• [Problem description]
Return every entry exactly.

• [Input records]
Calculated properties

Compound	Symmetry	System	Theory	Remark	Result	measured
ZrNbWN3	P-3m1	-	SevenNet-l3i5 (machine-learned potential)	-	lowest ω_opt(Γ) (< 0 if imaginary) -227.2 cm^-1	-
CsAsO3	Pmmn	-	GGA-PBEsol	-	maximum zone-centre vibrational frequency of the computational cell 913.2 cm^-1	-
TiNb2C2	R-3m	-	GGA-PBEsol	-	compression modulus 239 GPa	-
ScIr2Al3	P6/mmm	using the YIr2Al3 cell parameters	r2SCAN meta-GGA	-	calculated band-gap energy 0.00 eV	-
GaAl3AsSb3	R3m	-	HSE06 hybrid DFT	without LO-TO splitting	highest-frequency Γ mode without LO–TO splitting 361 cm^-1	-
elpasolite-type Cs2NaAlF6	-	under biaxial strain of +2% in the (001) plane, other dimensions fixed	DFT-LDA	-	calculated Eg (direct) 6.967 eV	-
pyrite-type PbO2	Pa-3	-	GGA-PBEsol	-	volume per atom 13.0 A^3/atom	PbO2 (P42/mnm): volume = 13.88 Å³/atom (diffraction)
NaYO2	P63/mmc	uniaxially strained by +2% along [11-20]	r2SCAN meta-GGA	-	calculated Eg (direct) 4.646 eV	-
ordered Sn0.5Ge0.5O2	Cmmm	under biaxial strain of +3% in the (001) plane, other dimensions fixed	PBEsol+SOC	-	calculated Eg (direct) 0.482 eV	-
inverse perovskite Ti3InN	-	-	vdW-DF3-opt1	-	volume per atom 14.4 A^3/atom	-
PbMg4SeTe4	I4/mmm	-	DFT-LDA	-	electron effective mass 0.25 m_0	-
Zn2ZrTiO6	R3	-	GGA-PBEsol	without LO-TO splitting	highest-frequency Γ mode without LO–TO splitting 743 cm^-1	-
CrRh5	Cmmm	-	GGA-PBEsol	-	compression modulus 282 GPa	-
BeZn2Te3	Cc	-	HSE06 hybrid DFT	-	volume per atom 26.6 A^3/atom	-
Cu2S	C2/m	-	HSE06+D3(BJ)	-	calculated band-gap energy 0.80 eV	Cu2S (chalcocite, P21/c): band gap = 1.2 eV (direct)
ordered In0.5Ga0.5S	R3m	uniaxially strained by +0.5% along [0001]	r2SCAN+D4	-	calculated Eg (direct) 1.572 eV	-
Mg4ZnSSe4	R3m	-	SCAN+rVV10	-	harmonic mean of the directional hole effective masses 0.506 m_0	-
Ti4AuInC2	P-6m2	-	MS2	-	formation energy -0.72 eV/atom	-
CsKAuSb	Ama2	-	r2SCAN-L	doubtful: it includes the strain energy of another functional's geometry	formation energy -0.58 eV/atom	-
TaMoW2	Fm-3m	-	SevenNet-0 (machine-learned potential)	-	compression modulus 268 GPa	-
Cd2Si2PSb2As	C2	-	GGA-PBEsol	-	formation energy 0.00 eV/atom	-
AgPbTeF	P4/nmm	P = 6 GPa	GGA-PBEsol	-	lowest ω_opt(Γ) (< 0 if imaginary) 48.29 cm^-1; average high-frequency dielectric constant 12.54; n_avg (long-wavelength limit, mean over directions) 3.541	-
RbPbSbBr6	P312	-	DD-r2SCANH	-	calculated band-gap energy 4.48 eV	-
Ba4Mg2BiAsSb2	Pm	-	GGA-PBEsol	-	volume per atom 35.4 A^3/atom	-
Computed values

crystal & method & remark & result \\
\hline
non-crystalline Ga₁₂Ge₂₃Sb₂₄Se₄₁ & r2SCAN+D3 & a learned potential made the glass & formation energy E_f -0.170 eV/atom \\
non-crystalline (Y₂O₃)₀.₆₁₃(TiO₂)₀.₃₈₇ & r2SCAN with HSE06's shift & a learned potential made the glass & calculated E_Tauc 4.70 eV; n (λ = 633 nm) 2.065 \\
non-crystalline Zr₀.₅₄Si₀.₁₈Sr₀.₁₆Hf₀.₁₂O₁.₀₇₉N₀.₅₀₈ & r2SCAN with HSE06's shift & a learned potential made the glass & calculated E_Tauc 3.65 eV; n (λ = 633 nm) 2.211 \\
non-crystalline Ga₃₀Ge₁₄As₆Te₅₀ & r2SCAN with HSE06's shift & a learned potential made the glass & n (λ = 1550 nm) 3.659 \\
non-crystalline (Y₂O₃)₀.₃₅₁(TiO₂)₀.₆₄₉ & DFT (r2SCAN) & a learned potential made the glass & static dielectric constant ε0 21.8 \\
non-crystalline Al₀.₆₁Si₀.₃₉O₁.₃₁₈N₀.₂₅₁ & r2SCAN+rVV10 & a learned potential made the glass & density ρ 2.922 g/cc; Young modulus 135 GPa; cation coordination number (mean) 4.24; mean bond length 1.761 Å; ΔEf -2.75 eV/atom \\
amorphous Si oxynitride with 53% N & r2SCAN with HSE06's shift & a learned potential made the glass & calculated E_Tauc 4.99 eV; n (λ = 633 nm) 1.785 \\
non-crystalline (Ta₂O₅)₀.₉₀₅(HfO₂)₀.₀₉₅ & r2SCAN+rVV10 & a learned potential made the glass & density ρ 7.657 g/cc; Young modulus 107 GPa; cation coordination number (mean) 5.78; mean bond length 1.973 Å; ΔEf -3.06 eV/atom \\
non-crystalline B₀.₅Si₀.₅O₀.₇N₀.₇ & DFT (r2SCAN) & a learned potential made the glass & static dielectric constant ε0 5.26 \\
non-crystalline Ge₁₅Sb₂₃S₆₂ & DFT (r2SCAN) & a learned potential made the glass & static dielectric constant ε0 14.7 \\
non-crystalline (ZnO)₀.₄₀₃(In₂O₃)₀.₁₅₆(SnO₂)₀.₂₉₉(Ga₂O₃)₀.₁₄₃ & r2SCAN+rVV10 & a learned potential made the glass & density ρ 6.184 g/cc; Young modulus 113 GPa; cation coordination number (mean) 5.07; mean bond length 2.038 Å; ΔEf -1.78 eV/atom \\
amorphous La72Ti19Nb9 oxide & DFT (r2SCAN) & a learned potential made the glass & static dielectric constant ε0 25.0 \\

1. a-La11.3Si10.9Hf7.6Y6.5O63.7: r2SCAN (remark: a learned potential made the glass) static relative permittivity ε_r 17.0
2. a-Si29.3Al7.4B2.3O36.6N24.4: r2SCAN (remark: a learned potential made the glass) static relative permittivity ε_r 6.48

• [Your response]
Calculated properties

Compound	Symmetry	System	Theory	Remark	Result	measured
ZrNbWN3	P-3m1	-	SevenNet-l3i5 (machine-learned potential)	-	lowest ω_opt(Γ) (< 0 if imaginary) -227.2 cm^-1	-
CsAsO3	Pmmn	-	GGA-PBEsol	-	maximum zone-centre vibrational frequency of the computational cell 913.2 cm^-1	-
TiNb2C2	R-3m	-	GGA-PBEsol	-	compression modulus 239 GPa	-
ScIr2Al3	P6/mmm	using the YIr2Al3 cell parameters	r2SCAN meta-GGA	-	calculated band-gap energy 0.00 eV	-
GaAl3AsSb3	R3m	-	HSE06 hybrid DFT	without LO-TO splitting	highest-frequency Γ mode without LO–TO splitting 361 cm^-1	-
elpasolite-type Cs2NaAlF6	-	under biaxial strain of +2% in the (001) plane, other dimensions fixed	DFT-LDA	-	calculated Eg (direct) 6.967 eV	-
pyrite-type PbO2	Pa-3	-	GGA-PBEsol	-	volume per atom 13.0 A^3/atom	PbO2 (P42/mnm): volume = 13.88 Å³/atom (diffraction)
NaYO2	P63/mmc	uniaxially strained by +2% along [11-20]	r2SCAN meta-GGA	-	calculated Eg (direct) 4.646 eV	-
ordered Sn0.5Ge0.5O2	Cmmm	under biaxial strain of +3% in the (001) plane, other dimensions fixed	PBEsol+SOC	-	calculated Eg (direct) 0.482 eV	-
inverse perovskite Ti3InN	-	-	vdW-DF3-opt1	-	volume per atom 14.4 A^3/atom	-
PbMg4SeTe4	I4/mmm	-	DFT-LDA	-	electron effective mass 0.25 m_0	-
Zn2ZrTiO6	R3	-	GGA-PBEsol	without LO-TO splitting	highest-frequency Γ mode without LO–TO splitting 743 cm^-1	-
CrRh5	Cmmm	-	GGA-PBEsol	-	compression modulus 282 GPa	-
BeZn2Te3	Cc	-	HSE06 hybrid DFT	-	volume per atom 26.6 A^3/atom	-
Cu2S	C2/m	-	HSE06+D3(BJ)	-	calculated band-gap energy 0.80 eV	Cu2S (chalcocite, P21/c): band gap = 1.2 eV (direct)
ordered In0.5Ga0.5S	R3m	uniaxially strained by +0.5% along [0001]	r2SCAN+D4	-	calculated Eg (direct) 1.572 eV	-
Mg4ZnSSe4	R3m	-	SCAN+rVV10	-	harmonic mean of the directional hole effective masses 0.506 m_0	-
Ti4AuInC2	P-6m2	-	MS2	-	formation energy -0.72 eV/atom	-
CsKAuSb	Ama2	-	r2SCAN-L	doubtful: it includes the strain energy of another functional's geometry	formation energy -0.58 eV/atom	-
TaMoW2	Fm-3m	-	SevenNet-0 (machine-learned potential)	-	compression modulus 268 GPa	-
Cd2Si2PSb2As	C2	-	GGA-PBEsol	-	formation energy 0.00 eV/atom	-
AgPbTeF	P4/nmm	P = 6 GPa	GGA-PBEsol	-	lowest ω_opt(Γ) (< 0 if imaginary) 48.29 cm^-1; average high-frequency dielectric constant 12.54; n_avg (long-wavelength limit, mean over directions) 3.541	-
RbPbSbBr6	P312	-	DD-r2SCANH	-	calculated band-gap energy 4.48 eV	-
Ba4Mg2BiAsSb2	Pm	-	GGA-PBEsol	-	volume per atom 35.4 A^3/atom	-
Computed values

crystal & method & remark & result \\
\hline
non-crystalline Ga₁₂Ge₂₃Sb₂₄Se₄₁ & r2SCAN+D3 & a learned potential made the glass & formation energy E_f -0.170 eV/atom \\
non-crystalline (Y₂O₃)₀.₆₁₃(TiO₂)₀.₃₈₇ & r2SCAN with HSE06's shift & a learned potential made the glass & calculated E_Tauc 4.70 eV; n (λ = 633 nm) 2.065 \\
non-crystalline Zr₀.₅₄Si₀.₁₈Sr₀.₁₆Hf₀.₁₂O₁.₀₇₉N₀.₅₀₈ & r2SCAN with HSE06's shift & a learned potential made the glass & calculated E_Tauc 3.65 eV; n (λ = 633 nm) 2.211 \\
non-crystalline Ga₃₀Ge₁₄As₆Te₅₀ & r2SCAN with HSE06's shift & a learned potential made the glass & n (λ = 1550 nm) 3.659 \\
non-crystalline (Y₂O₃)₀.₃₅₁(TiO₂)₀.₆₄₉ & DFT (r2SCAN) & a learned potential made the glass & static dielectric constant ε0 21.8 \\
non-crystalline Al₀.₆₁Si₀.₃₉O₁.₃₁₈N₀.₂₅₁ & r2SCAN+rVV10 & a learned potential made the glass & density ρ 2.922 g/cc; Young modulus 135 GPa; cation coordination number (mean) 4.24; mean bond length 1.761 Å; ΔEf -2.75 eV/atom \\
amorphous Si oxynitride with 53% N & r2SCAN with HSE06's shift & a learned potential made the glass & calculated E_Tauc 4.99 eV; n (λ = 633 nm) 1.785 \\
non-crystalline (Ta₂O₅)₀.₉₀₅(HfO₂)₀.₀₉₅ & r2SCAN+rVV10 & a learned potential made the glass & density ρ 7.657 g/cc; Young modulus 107 GPa; cation coordination number (mean) 5.78; mean bond length 1.973 Å; ΔEf -3.06 eV/atom \\
non-crystalline B₀.₅Si₀.₅O₀.₇N₀.₇ & DFT (r2SCAN) & a learned potential made the glass & static dielectric constant ε0 5.26 \\
non-crystalline Ge₁₅Sb₂₃S₆₂ & DFT (r2SCAN) & a learned potential made the glass & static dielectric constant ε0 14.7 \\
non-crystalline (ZnO)₀.₄₀₃(In₂O₃)₀.₁₅₆(SnO₂)₀.₂₉₉(Ga₂O₃)₀.₁₄₃ & r2SCAN+rVV10 & a learned potential made the glass & density ρ 6.184 g/cc; Young modulus 113 GPa; cation coordination number (mean) 5.07; mean bond length 2.038 Å; ΔEf -1.78 eV/atom \\
amorphous La72Ti19Nb9 oxide & DFT (r2SCAN) & a learned potential made the glass & static dielectric constant ε0 25.0 \\

1. a-La11.3Si10.9Hf7.6Y6.5O63.7: r2SCAN (remark: a learned potential made the glass) static relative permittivity ε_r 17.0
2. a-Si29.3Al7.4B2.3O36.6N24.4: r2SCAN (remark: a learned potential made the glass) static relative permittivity ε_r 6.48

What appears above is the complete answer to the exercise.